Hi people, I have got a Java question for you:
I am working with large fastq file. I want to read the file, search for sequence entries by their description, and write a new fastq file with a subset of reads that match. Simple enough.
I have tried BioJava 1.7.1, the fastq API makes this easy to code (see the code example below), but it's inefficient for real-sized files (say 500MB-1GB). It works for my with small files ( up to 100k reads), but not for larger files, I'm running out of memory, and it will be very slow. I haven't found the right heap size for Java yet, must be >4GB for a 500MB fastq.
The fastq parser attempts to slurp the whole file at once.

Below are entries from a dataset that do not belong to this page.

Calculated properties

| crystal | space group | case | theory | result | experiment |
|---|---|---|---|---|---|
| MgNiP₂S₆ | P2₁ | - | hybrid DFT (HSE06) | calculated E_g 2.9 eV | - |
| L12 Pt₃Sn | - | - | DFT (r2SCAN) | ρ_calc 17.92 g/cc; signed distance to the hull of all other phases (positive above) -48 meV atom⁻¹; E_coh 5.47 eV/atom; density of states at the Fermi energy 0.30 per eV per atom | - |
| Li₂MgSnSe₄ | P2/m | - | r2SCAN+rVV10 | ρ_calc 4.75 g/cc; signed distance to the hull of all other phases (positive above) 27 meV atom⁻¹; E_coh 3.48 eV/atom | Li2MgSnSe4 (orthorhombic): density 3.867 g/cm³ (calculated from X-ray cell) |
| Dy₃ThRu₃ | R3m | neutral dysprosium vacancy defect (Vac_Dy), dysprosium-rich environment | DFT (r2SCAN) | E_form 3.3 eV | - |
| Hf₃Ti₃N₅ | C2/m | - | DFT (r2SCAN) | G 124 GPa; tensile modulus 315 GPa | - |
| Hg₁₁MoTe₄S₈ | P1 | - | r2SCAN+rVV10 | net magnetic moment μ 0.0 μB/atom | - |
| (112̄2)-oriented Sc₂Fe₃Al surface | P6₃/mmc | - | DFT (r2SCAN) | E_surf 1.9 J m-2 | - |
| Ca₂Cu₂Zn | Immm | - | DFT-PBEsol | calculated E_g 0.0 eV | - |
| (301)-oriented ScNi₄As₂ surface | P4₂/mnm | without spin polarization | DFT (r2SCAN) | E_surf 1.6 J m-2 | - |
| (110)-oriented TlAgMgHgS₄ surface | I4̄ | - | DFT (r2SCAN) | E_surf 0.4 J m-2 | - |
| (0001)-oriented BaThSbS surface | R3m | - | r2SCAN+rVV10 | E_surf 0.8 J m-2 | - |
| IrVO4 | Cmcm | - | r2SCAN+U | net magnetic moment μ 0.0 μB/atom | - |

Computed values

[hybrid DFT (HSE06)] orthorhombic AlB₂PAs₂(100) surface (#44), 5.3 Å film: theoretical band gap = 0.19 eV
[hybrid DFT (HSE06)] Co3PtNi2 (P3m1), (11-20) surface, 5.1 Å film: theoretical band gap = 0.00 eV
[HSEsol] orthorhombic WMo₄Ge₁₀(001) surface (#69), 11.7 Å film: theoretical band gap = 0.00 eV
[r2SCAN-L] orthorhombic ScPtGe(001) surface (#62), 14.8 Å film: theoretical band gap = 0.00 eV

Computed values

quartz (SiO2) (P3221, #154) / PBE+D2 (remark: doubtful: it includes the strain energy of another functional's geometry) / energy relative to the P43212 phase: -14.86 meV/atom
4H-Ge (P63/mmc, #194) / DFT-PBE / energy relative to the P43212 phase: -128.0 meV/atom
Simulation summary

ScAlInGaO6 in R3, No. 146 was studied in GGA-PBEsol, where its C44 equals 87.23 GPa, its maximum zone-centre phonon frequency ω_max of the modelled cell equals 668.5 1/cm, its energy of mixing ΔE_mix (reference states: Sc2InGaO6 and Al2InGaO6, both in space group R3) equals -2.493 meV atom⁻¹, its νH equals 0.304, its speed of sound (longitudinal, polycrystalline) equals 7.576 km s⁻¹ and its transverse acoustic velocity vT in polycrystalline form equals 4.023 km s⁻¹.
Within PET-OMat-S (machine-learned potential), Ta2RuCo in P4/mmm, No. 123 (remark: not the ground state) is found to have a C44 of 64.98 GPa.
Ni2AuInBi in P3m1, No. 156 was studied in SevenNet-0 (machine-learned potential), where its C44 equals 16.77 GPa, its νH equals 0.413, its speed of sound (longitudinal, polycrystalline) equals 3.243 km s⁻¹, its transverse acoustic velocity vT in polycrystalline form equals 1.247 km s⁻¹ and its ΘD (elastic) equals 158.2 K.
VNbC2 in P-6, No. 174 was studied in PET-OMAD-S (machine-learned potential), where its C44 equals 99.66 GPa and its maximum zone-centre phonon frequency ω_max of the modelled cell equals 741.9 1/cm.
Within PET-MAD-S 1.6 (machine-learned potential), In3PSb2 in P3m1, No. 156 is found to have a C44 of 19.60 GPa.
MgZnGe2O6 in R3 was studied in rigid-ion Morse (force field), where its C44 equals 59.92 GPa, its νH equals 0.295, its speed of sound (longitudinal, polycrystalline) equals 7.431 km s⁻¹, its transverse acoustic velocity vT in polycrystalline form equals 4.004 km s⁻¹ and its ΘD (elastic) equals 621.2 K.
BiSbSTe2 in R3m was studied in PET-MAD-S 1.6+D3(BJ) (machine-learned potential), where its C44 equals 19.76 GPa.
Within PET-OMat-S+D3(BJ) (machine-learned potential), ordered GaP0.8As0.2 in I-4, No. 82 is found to have a C44 of 62.22 GPa, a νH of 0.244, a Vickers hardness predicted by an empirical model of 7.260 GPa, a speed of sound (longitudinal, polycrystalline) of 5.685 km s⁻¹, a transverse acoustic velocity vT in polycrystalline form of 3.307 km s⁻¹ and a ΘD (elastic) of 398.0 K.
Within MACE-MPA-0 (machine-learned potential), DyLaRu6B4 in P6/mmm, No. 191 is found to have a C44 of 60.11 GPa.
Within SevenNet-l3i5 (machine-learned potential), ordered LiTa0.5Nb0.5O3 in R-3, No. 148 is found to have a C44 of 95.81 GPa, a νH of 0.244, a speed of sound (longitudinal, polycrystalline) of 6.593 km s⁻¹, a transverse acoustic velocity vT in polycrystalline form of 3.838 km s⁻¹ and a ΘD (elastic) of 569.4 K.
ordered Cd0.5Zn0.5Te0.25Se0.75 in R3m, No. 160 was studied in Stillinger-Weber (force field), where its C44 equals 24.30 GPa, its maximum zone-centre phonon frequency ω_max of the modelled cell equals 311.0 1/cm, its νH equals 0.293, its speed of sound (longitudinal, polycrystalline) equals 4.152 km s⁻¹, its transverse acoustic velocity vT in polycrystalline form equals 2.246 km s⁻¹ and its ΘD (elastic) equals 250.3 K.
Within PET-MAD-S 1.6 (machine-learned potential), NaSbN2 in I-42d, No. 122 is found to have a C44 of 57.77 GPa, a maximum zone-centre phonon frequency ω_max of the modelled cell of 776.9 1/cm, a νH of 0.289, a speed of sound (longitudinal, polycrystalline) of 4.984 km s⁻¹, a transverse acoustic velocity vT in polycrystalline form of 2.713 km s⁻¹ and a ΘD (elastic) of 360.9 K.
Ta6In5 in P63/mmc was studied in SevenNet-0 (machine-learned potential), where its C44 equals 21.48 GPa.
Within SevenNet-0 (machine-learned potential), Hf3Ta2WN6 in P-6, No. 174 is found to have a C44 of 64.98 GPa, a maximum zone-centre phonon frequency ω_max of the modelled cell of 602.1 1/cm, an energy of mixing ΔE_mix (reference states: HfWN2 and HfTaN2, both in space group P3) of 19.08 meV atom⁻¹, a νH of 0.387, a speed of sound (longitudinal, polycrystalline) of 4.971 km s⁻¹ and a transverse acoustic velocity vT in polycrystalline form of 2.133 km s⁻¹.
Within GGA-PBEsol, TiRuRhAl in P4mm, No. 99 (remark: doubtful: differences from other cells or methods may come from unequal k-meshes, smearings or other settings) is found to have a C44 of 104.0 GPa.
Mn2ZnAl in P4/mmm was studied in PET-OMat-S (machine-learned potential), where its C44 equals 106.4 GPa, its νH equals 0.185, its speed of sound (longitudinal, polycrystalline) equals 5.816 km s⁻¹, its transverse acoustic velocity vT in polycrystalline form equals 3.616 km s⁻¹ and its ΘD (elastic) equals 500.2 K.
Ti3HfCN3 in R3m, No. 160 was studied in PET-OMat-S (machine-learned potential), where its C44 equals 169.6 GPa.
Within PET-OMAD-S (machine-learned potential), chalcopyrite silver aluminum telluride is found to have a C44 of 22.30 GPa, a νH of 0.346, a speed of sound (longitudinal, polycrystalline) of 3.582 km s⁻¹, a transverse acoustic velocity vT in polycrystalline form of 1.739 km s⁻¹ and a ΘD (elastic) of 187.2 K.
Within GFN1-xTB (tight binding), Ga6BiPO14 in R3m, No. 160 is found to have a C44 of 22.79 GPa, a maximum zone-centre phonon frequency ω_max of the modelled cell of 952.4 1/cm, a νH of 0.340, a speed of sound (longitudinal, polycrystalline) of 5.001 km s⁻¹, a transverse acoustic velocity vT in polycrystalline form of 2.464 km s⁻¹ and a ΘD (elastic) of 354.9 K.
Within MACE-MPA-0 (machine-learned potential), Sn2Si3C4Ge in R3m is found to have a C44 of 47.78 GPa.
Within PET-OMAD-S (machine-learned potential), InGaS3 in R3c, No. 161 is found to have a C44 of 15.43 GPa, a νH of 0.353, a speed of sound (longitudinal, polycrystalline) of 4.932 km s⁻¹, a transverse acoustic velocity vT in polycrystalline form of 2.351 km s⁻¹ and a ΘD (elastic) of 290.5 K.
half-Heusler HfPtGe in F-43m, No. 216 was studied in GGA-PBEsol, where its C44 equals 83.22 GPa, its νH equals 0.323, its speed of sound (longitudinal, polycrystalline) equals 4.402 km s⁻¹, its transverse acoustic velocity vT in polycrystalline form equals 2.251 km s⁻¹ and its ΘD (elastic) equals 281.5 K.
Zn2AsBr in R3m, No. 160 was studied in PET-OMAD-S+D3(BJ) (machine-learned potential), where its C44 equals 8.90 GPa.
Ti12BCSi4 in P-62m was studied in PET-OMat-S (machine-learned potential), where its C44 equals 107.9 GPa, its maximum zone-centre phonon frequency ω_max of the modelled cell equals 588.8 1/cm, its energy of mixing ΔE_mix (reference states: Ti6BSi2 and Ti6CSi2, both in space group P-62m) equals -1.756 meV atom⁻¹, its νH equals 0.239, its speed of sound (longitudinal, polycrystalline) equals 7.769 km s⁻¹ and its transverse acoustic velocity vT in polycrystalline form equals 4.551 km s⁻¹.
SrCdAlSi2 in P3m1, No. 156 was studied in PET-OMat-S (machine-learned potential), where its C44 equals 16.44 GPa.
PbCdTe2 in R-3m, No. 166 was studied in PET-OMat-S (machine-learned potential), where its C44 equals 16.47 GPa.
Within SevenNet-l3i5 (machine-learned potential), RhCo4Ni2 in R3m is found to have a C44 of 74.38 GPa.
La2CoNi7Zn2 in P-6m2, No. 187 was studied in PET-OMat-S (machine-learned potential), where its C44 equals 54.03 GPa, its maximum zone-centre phonon frequency ω_max of the modelled cell equals 299.6 1/cm, its energy of mixing ΔE_mix (reference states: LaNi4Zn and LaCo4Zn, both in space group P-6m2) equals 8.383 meV atom⁻¹, its νH equals 0.309, its speed of sound (longitudinal, polycrystalline) equals 4.846 km s⁻¹ and its transverse acoustic velocity vT in polycrystalline form equals 2.546 km s⁻¹.
Within PET-MAD-S 1.6+D3(BJ) (machine-learned potential), ordered InSe0.5S0.5 in R3m, No. 160 is found to have a C44 of 10.19 GPa and a νH of 0.277.
ordered Hf0.2Ti0.8N in R-3m, No. 166 was studied in PET-MAD-S 1.6 (machine-learned potential), where its C44 equals 186.1 GPa and its νH equals 0.247.
Nb5CN4 in I4/m, No. 87 was studied in PET-OMat-S (machine-learned potential), where its C44 equals 88.72 GPa, its νH equals 0.318, its speed of sound (longitudinal, polycrystalline) equals 7.460 km s⁻¹, its transverse acoustic velocity vT in polycrystalline form equals 3.852 km s⁻¹ and its ΘD (elastic) equals 574.3 K.
Within PET-MAD-S 1.6 (machine-learned potential), Sc2PBr3 in P4/mmm, No. 123 is found to have a C44 of 23.54 GPa.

Crystal & Symmetry & System & Functional & Remark & Result & measured \\
\hline
tetragonal zirconium trialuminide & - & zirconium-site tantalum, with 12.5% tantalum & PBE & - & mean density of states in a window of roughly ±0.4 eV centred on E$_F$ 0.283 states/eV per atom & - \\
(11$\bar{2}$0) ordered In$_{0.4}$Ga$_{0.6}$P surface & R3m & 5.9 Å slab & rSCAN & - & E$_{vac}$ − E$_{VBM}$ 5.6 eV & - \\
ordered Sn$_{0.25}$Ge$_{0.75}$S & - & two-dimensional (2D) nanosheet & rSCAN & doubtful: it relaxed to a cell whose proportions differ from the given one's by over 8% & E$_{vac}$ − E$_{VBM}$ 5.4 eV & - \\
cadmium selenide & - & (110)-oriented film, approx. thickness 13 Å, S instead of the outermost Se & PBE & - & electron affinity (EA) 4.7 eV & - \\
Hf$_2$VSe$_6$ & C2/m & two-dimensional (2D) nanosheet, 1L & PBE+D3(BJ) & - & net magnetic moment μ 0.1 Bohr magnetons per atom & - \\
LaNiBN & P4/nmm & (100) surface, 7.4 Å film & PBE & doubtful: it includes the strain energy of another functional's geometry & E$_{surf}$ 1.5 J m-2 & - \\
2H-tungsten diselenide & P6$_3$/mmc & neutral interstitial oxygen, tungsten-rich, 24 atoms/cell & PBE+D3(BJ) & - & formation energy -0.1 eV & - \\
tungsten mononitride & P6$_3$mc & - & LDA & doubtful: it includes the strain energy of another functional's geometry & formation enthalpy -0.4 eV atom⁻¹ & WN (phase not stated): formation enthalpy = -24 kJ/mol, or -0.124 eV/atom \\
Bi2Sb2SeTe5 & P2/m & - & PET-OMat-S+D3(BJ) (machine-learned potential) & - & arithmetic mean of the Voigt and Reuss shear moduli 17.22 GPa; E$_{Hill}$ 45.07 GPa; Poisson's ratio (Hill) 0.309 & - \\
zincblende boron phosphide & F$\bar{4}$3m & - & GFN1-xTB (tight binding) & - & bulk modulus B$_0$ 163 GPa & bulk modulus = 165 GPa (cubic) \\
ZrSn2GeSi2N8 & Pm & - & PET-OMat-S (machine-learned potential) & - & bulk modulus B$_0$ 129 GPa & - \\
Bi2SSeTe & R3m & two-dimensional (2D) nanosheet, 3-layer-thick film & PBE+D3(BJ) & doubtful & electron affinity (EA) 5.6 eV & - \\
ordered Sn$_{0.75}$Ge$_{0.25}$ & P$\bar{4}$m2 & - & SevenNet-l3i5 (machine-learned potential) & - & V/N 33 A^3/atom & - \\
CoCuAl2 & P4/mmm & (110) surface, 12.2 Å film & PBEsol & - & net magnetic moment μ 0.1 Bohr magnetons per atom & - \\
Li1 N1 O2 & Imm2, #44 & - & PBEsol & - & cell length a 3.176 Å; cell length b 5.074 Å; c lattice constant 4.999 Å; theoretical density 2.183 g/cm^3; mean nearest-neighbour distance 1.502 Å; mean separation ⟨d⟩ between lithium and its 7 closest neighbors 2.247 Å & - \\
(001) rutile-type manganese(II) fluoride surface & - & 6.6 Å slab & PBEsol+U & not the ground state & highest spin moment of any atom 4.759 μ_B & - \\
ordered GeS$_{0.5}$Se$_{0.5}$ & P2$_1$/m & - & r2SCAN+rVV10+SOC & - & calculated bandgap 1.3 eV & GeS0.5Se0.5 (alloy, Pnma): band gap = 1.38 eV (polarised absorption and photoreflectance) \\
ordered AlP$_{0.5}$Sb$_{0.5}$ & R3m & antimony-site tin, 1 out of 7 & PBE & - & ΔE$_{sub}$ 1.2 eV & - \\
face-centered cubic platinum & - & - & revPBE & - & mean density of states in a window of roughly ±0.2 eV centred on E$_F$ 1.840 states/eV per atom; average band velocity magnitude at E$_F$ 4.205 10⁵ m/s & - \\
(100) tantalum pentoxide surface & Pmmn & 3.8 Å slab & HSE06@PBE & - & E$_{vac}$ − E$_{VBM}$ 7.9 eV & - \\
RuNiGeSi & Pmn21 & (010) surface, 16.5 Å film & SevenNet-l3i5 (machine-learned potential) & - & E$_{surf}$ 1.7 J m-2 & - \\
(11$\bar{2}$0) Hg$_3$Zn$_2$Se$_2$Te$_3$ surface & R3m & 8.9 Å slab & LDA & doubtful: it includes the strain energy of another functional's geometry & E$_{surf}$ 0.4 J m-2 & - \\
(100) titanium orthosilicate surface & C2/m & 8.9 Å slab & PBEsol & - & calculated bandgap 1.5 eV & - \\
ordered NaBr$_{0.5}$Cl$_{0.5}$ & P4/mmm & neutral interstitial lithium, relative to the pure elements, supercell of 32 atoms & PBE+D4 & doubtful: it includes the strain energy of another functional's geometry & formation energy 1.6 eV & - \\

Simulation summary

Formula & Functional & Valence offset (film less substrate) [eV] & Conduction offset (film less substrate) [eV] \\
\hline
cubic MgAl2O4 (100) on cubic SiGe (110), coincidence cell 2 & r²SCAN+rVV10 with HSE06 band edges & -4.73 & 1.54 \\
monoclinic SrBi2O4 (100) on hexagonal SrAgP (10-14) & r²SCAN+rVV10 with HSE06 band edges & -3.38 & -0.788 \\
C2/m ZnV2O6(001) on I41/a BaAu2O4(110), fit 2 & r²SCAN+rVV10 with HSE06 band edges & -0.611 & -0.0321 \\
P6/mmm Li3N(10-10) on R-3c Al2O3(11-23) & r²SCAN+rVV10 with HSE06 band edges & 3.61 & -2.58 \\
trigonal CaMg2Bi2 (10-11) on cubic BaS (100) & r²SCAN+rVV10 with HSE06 band edges & 3.04 & 0.546 \\
Cmcm La3TaO7(100) on I41/amd TiO2(112) & r²SCAN+rVV10 with HSE06 band edges & 2.82 & 4.15 \\
cubic CaS (100) on orthorhombic SrSnO3 (010) & r²SCAN+rVV10 with HSE06 band edges & 1.76 & 1.58 \\
orthorhombic SrBi2Ta2O9 (110) on cubic SrF2 (110) & r²SCAN+rVV10 with HSE06 band edges & 2.70 & -2.64 \\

Simulation summary

With r²SCAN+D3(BJ), we obtain for Cu-site Cd (site 2 of 2) in Cu2SnCl6 [R3, #146] (sublattice concentration 1/8) a lattice constant a of 6.376 Å, a lattice constant c of 17.96 Å, a mean distance from the doped site to its 3 nearest neighbours of 2.597 Å and a change in volume per atom of 2.430 %. Calculations on P-site Sn in SrPS3 [P21/c, #14] (with 25% tin) with HSE06 hybrid DFT yield a lattice constant a of 6.915 Å, a lattice constant b of 7.767 Å, a lattice constant c of 11.54 Å, a mean distance from the doped site to its 4 nearest neighbours of 2.425 Å and a change in volume per atom of 4.279 %. With r2SCAN meta-GGA, we obtain for Co-site Ga in Co2CuAl2 [R-3m, #166] (sublattice concentration 1/14) a lattice constant a of 2.676 Å, a lattice constant c of 30.82 Å, a mean distance from the doped site to its 12 nearest neighbours of 2.645 Å and a change in volume per atom of 0.990 %. With r2SCAN meta-GGA, we obtain for Ag substituting for Ni in RhCo3Ni2Al6 [Fmmm] (1 in 4) a lattice constant a of 5.818 Å, a lattice constant b of 5.820 Å, a lattice constant c of 17.48 Å, a mean distance from the doped site to its 8 nearest neighbours of 2.606 Å and a change in volume per atom of 3.394 %.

Simulation summary

Within r²SCAN with HSE06 band edges, a vacant Al site in α-LiAlSi₂O₆ is found to have a number of unpaired electrons (q = -2) of 1 and a number of unpaired electrons (q = -3) of 0.00.
A (010)-oriented surface of AgCuGeSe₃ (space group Cc, No. 9) (terminated by a half layer of Ag₂Se₂, with CuGe beneath) was studied in r2SCAN, where its γ_surf equals 0.4 J/m^2.
Within r2SCAN, the (11-1) surface of MgWO4 (space group P2/c) (ending in O over O and MgWO2, from the bulk band edges) is found to have an electron affinity (EA) of 4.8 eV.
Br migration by the vacancy mechanism in Nd3Si2S8Br (space group C2/c) (charge: -1, path: the easiest) was studied in HSE06 on a learned potential's paths, where its activation energy for migration equals 1.56 eV.
A (100)-oriented surface of AgHg₂AlS₄ (space group I4̄2m, No. 121) (terminated by 2 S, with AgHg₂Al beneath) was studied in r2SCAN, where its directionally averaged tensile surface stress equals -0.5 N/m.
Within r²SCAN with HSE06 band edges, S on Ge's site in Ag2GeS3 (space group Cmc21) (in the growth that favours it most) (remark: further charges may be stable) is found to have an E_f(q = +1, EF = E_VBM) of 1.32 eV, an E_f(q = 0, EF = E_VBM) of 1.15 eV, an E_f(q = -1, EF = E_VBM) of 2.21 eV and an E_f(q = -2, EF = E_VBM) of 3.79 eV.
Al on Be's site in Zn3BeS4 (space group I-42m) (in the growth that favours it most) was studied in r²SCAN with HSE06 band edges (remark: further charges may be stable), where its E_f(q = +1, EF = E_VBM) equals -2.10 eV and its E_f(q = -1, EF = E_VBM) equals 5.25 eV.
A self-trapped hole (STH) in Ge₃SeS₂ (space group P2₁/m, No. 11) was studied in r²SCAN+rVV10 (remark: no self-trapped carrier was found), where its self-trapping energy EST equals 0.00 eV.
Within r²SCAN+rVV10 with HSE06 band edges, Te vacancy in Sr3TeS2 (space group Immm) (remark: further charges may be stable) is found to have a free-to-bound emission linewidth at 300 K (electron capture in charge state +2) of 0.38 eV.
Within HSE06, a vacant Ta site in LiTaO₂ (space group P6₃/mmc, No. 194) is found to have a (2-/3-) defect level above the top of the valence band of 2.19 eV and a (2-/3-) defect level below the bottom of the conduction band of 0.50 eV.
Within PBE0, a B–Li defect pair (B_Al–Li_Al) in wurtzite AlN (remark: the host may rearrange around B_Al–Li_Al(+1)) is found to have a (1+/0) defect level above the top of the valence band of 1.04 eV.
A Co substitutional on Lu in LuBi₃O₆ (space group R3̄, No. 148) (Wyckoff 3a (0, 0, 0), at the chemical potential limit that most favors the defect) was studied in r²SCAN with HSE06 band edges (remark: further charges may be stable; Its formation energy is below zero at every Fermi level, so either the crystal takes up this defect in bulk, or a competing phase that would limit it isn't listed), where its E_f(q = +2, EF = E_VBM) equals -1.65 eV, its E_f(q = +1, EF = E_VBM) equals -1.13 eV, its E_f(q = 0, EF = E_VBM) equals -0.29 eV, its E_f(q = -1, EF = E_VBM) equals 1.43 eV and its E_f(q = -2, EF = E_VBM) equals 4.59 eV.
Within HSE06, a vacant Mg site in ordered Mg₀.₁₂₅Zn₀.₈₇₅Se (space group F4̄3m, No. 216) (remark: further charges may be stable) is found to have a (3+/2+) defect level above the top of the valence band of 0.04 eV, a (3+/2+) defect level below the bottom of the conduction band of 2.45 eV, a (2+/0) defect level above the top of the valence band of 0.47 eV, a (2+/0) defect level below the bottom of the conduction band of 2.01 eV, a (0/1-) defect level above the top of the valence band of 0.77 eV and a (0/1-) defect level below the bottom of the conduction band of 1.72 eV.
Zn₃InGaO₆ (space group R3m, No. 160) was studied in r2SCAN, where its closest Ga–O contact distance equals 1.90 Å, its closest Zn–O contact distance equals 1.95 Å and its closest In–O contact distance equals 2.18 Å.
The (110) surface of Co9Si4B2 (space group I-42m) (ending in half a plane of CoSi2 over 2 Co) was studied in r2SCAN, where its surface relaxation Δz of the outer Co atoms (relative to the slab center, outward positive) equals -0.22 Å and its surface relaxation Δz of the outer Si atoms (relative to the slab center, outward positive) equals -0.03 Å.
Within r2SCAN, the (111) surface of Cu3SiO4 (space group I-42m) (ending in O over 2 Cu) is found to have a workfunction of 5.2 eV.
Within r2SCAN, a random mixed crystal of TiSi₁₋ₓBₓ (x = 0.25) (space group Pnma, No. 62) is found to have a heat of mixing of 72.5 meV per atom, an interaction parameter Ω of 0.774 eV per shared site, a calculated density of 4.33 g/cm3 and a departure of the cell volume from Vegard's law (positive if larger) of 0.8 %.
O vacancy in PdSeO3 (space group P21/m) (site 4f at 0.3 0.54 0.29) was studied in r²SCAN+rVV10 with HSE06 band edges, where its (0/1-) defect level above the top of the valence band equals 2.36 eV and its (0/1-) defect level below the bottom of the conduction band equals 0.48 eV.
Within r2SCAN, S on O's site next to Y on Hf's site in monoclinic HfO2 (space group P21/c) (remark: the host may rearrange around S_O–Y_Hf(+5); S_O–Y_Hf(+5) may not be converged; a level of S_O–Y_Hf may be missing) is found to have a metastable (5+/4+) defect level above the top of the valence band of 1.08 eV.
O vacancy in α-NbO2 (space group I41/a) (site 16f at 0.12 0.01 0.26) was studied in DD-RSH-CAM (remark: further charges may be stable; The perfect crystal gains by a distortion that a defect or a carrier set off in another calculation, so it is probably unstable at 0 K, and these numbers are for the undistorted form), where its zero-phonon transition energy for hole capture by the q = 0 defect equals 0.80 eV, its lattice relaxation energy for hole capture by the 0 charge state equals 0.35 eV, its average vibrational quantum for hole capture by a center of charge 0 equals 60 meV, its classical activation energy for non-radiative capture of a hole by the defect with charge 0 equals 0.15 eV, its luminescence band maximum for radiative capture of a hole by the defect with charge 0 equals 0.45 eV and its spectral width of the emission at T = 300 K (h⁺ capture, initial q = 0) equals 0.37 eV.
Within r2SCAN, a (112̄0)-oriented surface of Sc₈Se (space group P6̄2m, No. 189) (terminated by 2 Sc, with Sc beneath) is found to have a workfunction of 3.4 eV.
Within r²SCAN+U, a neutral vacant O site in double perovskite Sr₂NiTeO₆ (space group C2/m, No. 12) (4i site at (0.26, 0, 0.2), O-rich conditions) is found to have a defect formation enthalpy ΔHf of 3.6 eV.
Within r²SCAN+rVV10, a (011̄8)-oriented surface of ordered Hg₀.₅Cd₀.₅S (space group R3m, No. 160) (terminated by HgS (out of HgCdS₂), with HgCdS₂ beneath, from the bulk band edges) is found to have an electron affinity (EA) of 5.6 eV.
A (110)-oriented surface of Ta₄FeP (space group P4/mcc, No. 124) (terminated by a half layer of Ta, with Ta, FeP, Ta, 2 Ta and Ta beneath) was studied in r2SCAN, where its Fe magnetic moment (topmost sites, within atomic spheres) equals 0.44 Bohr magnetons.
A (010)-oriented surface of CsOH·2H₂O (space group Pca2₁, No. 29) (O-terminated, with H beneath, from the bulk band edges) was studied in r2SCAN, where its electron affinity (EA) equals 0.6 eV.
Within r²SCAN+rVV10, InTaOBr₂Cl₂ (space group C2, No. 5) is found to have a formation energy from the elements of -1.6 eV per atom.
A Ni substitutional on Ca in inverse perovskite Ca₃SnO (under the most favorable growth conditions for the defect) was studied in r²SCAN with HSE06 band edges (remark: further charges may be stable), where its energy of defect formation with the Fermi level at the gap centre equals 1.75 eV.
Within r²SCAN with HSE06 band edges, interstitial Ti in ordered Hf₀.₈₇₅Ti₀.₁₂₅O₂ (space group P1, No. 1) (remark: further charges may be stable) is found to have a spectral width of the emission at T = 300 K (h⁺ capture, initial q = +3) of 0.66 eV.
A (111)-oriented surface of EuGe₂ (space group Cmmm, No. 65) (Ge-terminated, with Eu beneath) was studied in r2SCAN, where its Eu magnetic moment (topmost sites, within atomic spheres) equals 6.81 Bohr magnetons.
Within r²SCAN with HSE06 band edges, Zn vacancy in Zn4B6O13 (space group I-43m) is found to have a number of unpaired electrons (q = +2) of 2, a number of unpaired electrons (q = +1) of 1, a number of unpaired electrons (q = -1) of 1 and a number of unpaired electrons (q = -2) of 0.00.
Within r²SCAN+U, a random mixed crystal of Y₂Mo₀.₅Ti₁.₅O₇ (space group Fd3̄m, No. 227) is found to have an average Mo–O bond length of 2.03 Å and an average Ti–O bond length of 1.96 Å.
Within r2SCAN, migration of the Ni interstitial in garnet Y₃Al₅O₁₂ (charge state 0) (remark: this method missed its lab check) is found to have a migration barrier in all three dimensions of 0.64 eV.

Is there another library to do this more efficiently, or another way to read that file in chunks using BioJava? Only requirements, should fit into less than 2 GB of RAM and be in Java.
Here is my code:
package org.esysbio.fastqparser;
import java.io.FileInputStream;
import java.io.FileNotFoundException;
import java.io.FileOutputStream;
import java.io.IOException;
import java.util.Arrays;
import java.util.HashSet;
import org.biojava.bio.program.fastq.Fastq;
import org.biojava.bio.program.fastq.FastqReader;
import org.biojava.bio.program.fastq.FastqWriter;
import org.biojava.bio.program.fastq.SangerFastqReader;
import org.biojava.bio.program.fastq.SangerFastqWriter;
public class App {
public static void main(String[] args) throws FileNotFoundException,
IOException {
FileInputStream inputFastq = new FileInputStream(args[0]);
FastqReader qReader = new SangerFastqReader();
/* use a hash set for fast search */
HashSet<String> nameset = new HashSet<String>();
/* some dummy names to search for */
String[] names = { "NCC-1701-D",
"NCC-1701-A" };
nameset.addAll(Arrays.asList(names));
FileOutputStream outputFastq = new FileOutputStream(args[1]);
FastqWriter qWriter = new SangerFastqWriter();
int i = 0, j = 0;
/*
* qReader.read(inputFastq) tries to read the whole file in into memory,
* I think this is part of the problem
*/
for (Fastq fastq : qReader.read(inputFastq)) {
i++;
String nam = fastq.getDescription();
if (nameset.contains(nam)) {
j++;
qWriter.write(outputFastq, fastq);
}
}
outputFastq.close();
System.out.println("read " + i + " sequences, wrote " + j);
}
}
Thank you Pierre, yes it works like a charm out of the box, just a bit embarrassing I didn't get the idea myself. For the timing I to the fun to make a little unix grep competitor:
If one removes each entry after finding it once, that allows for another speedup.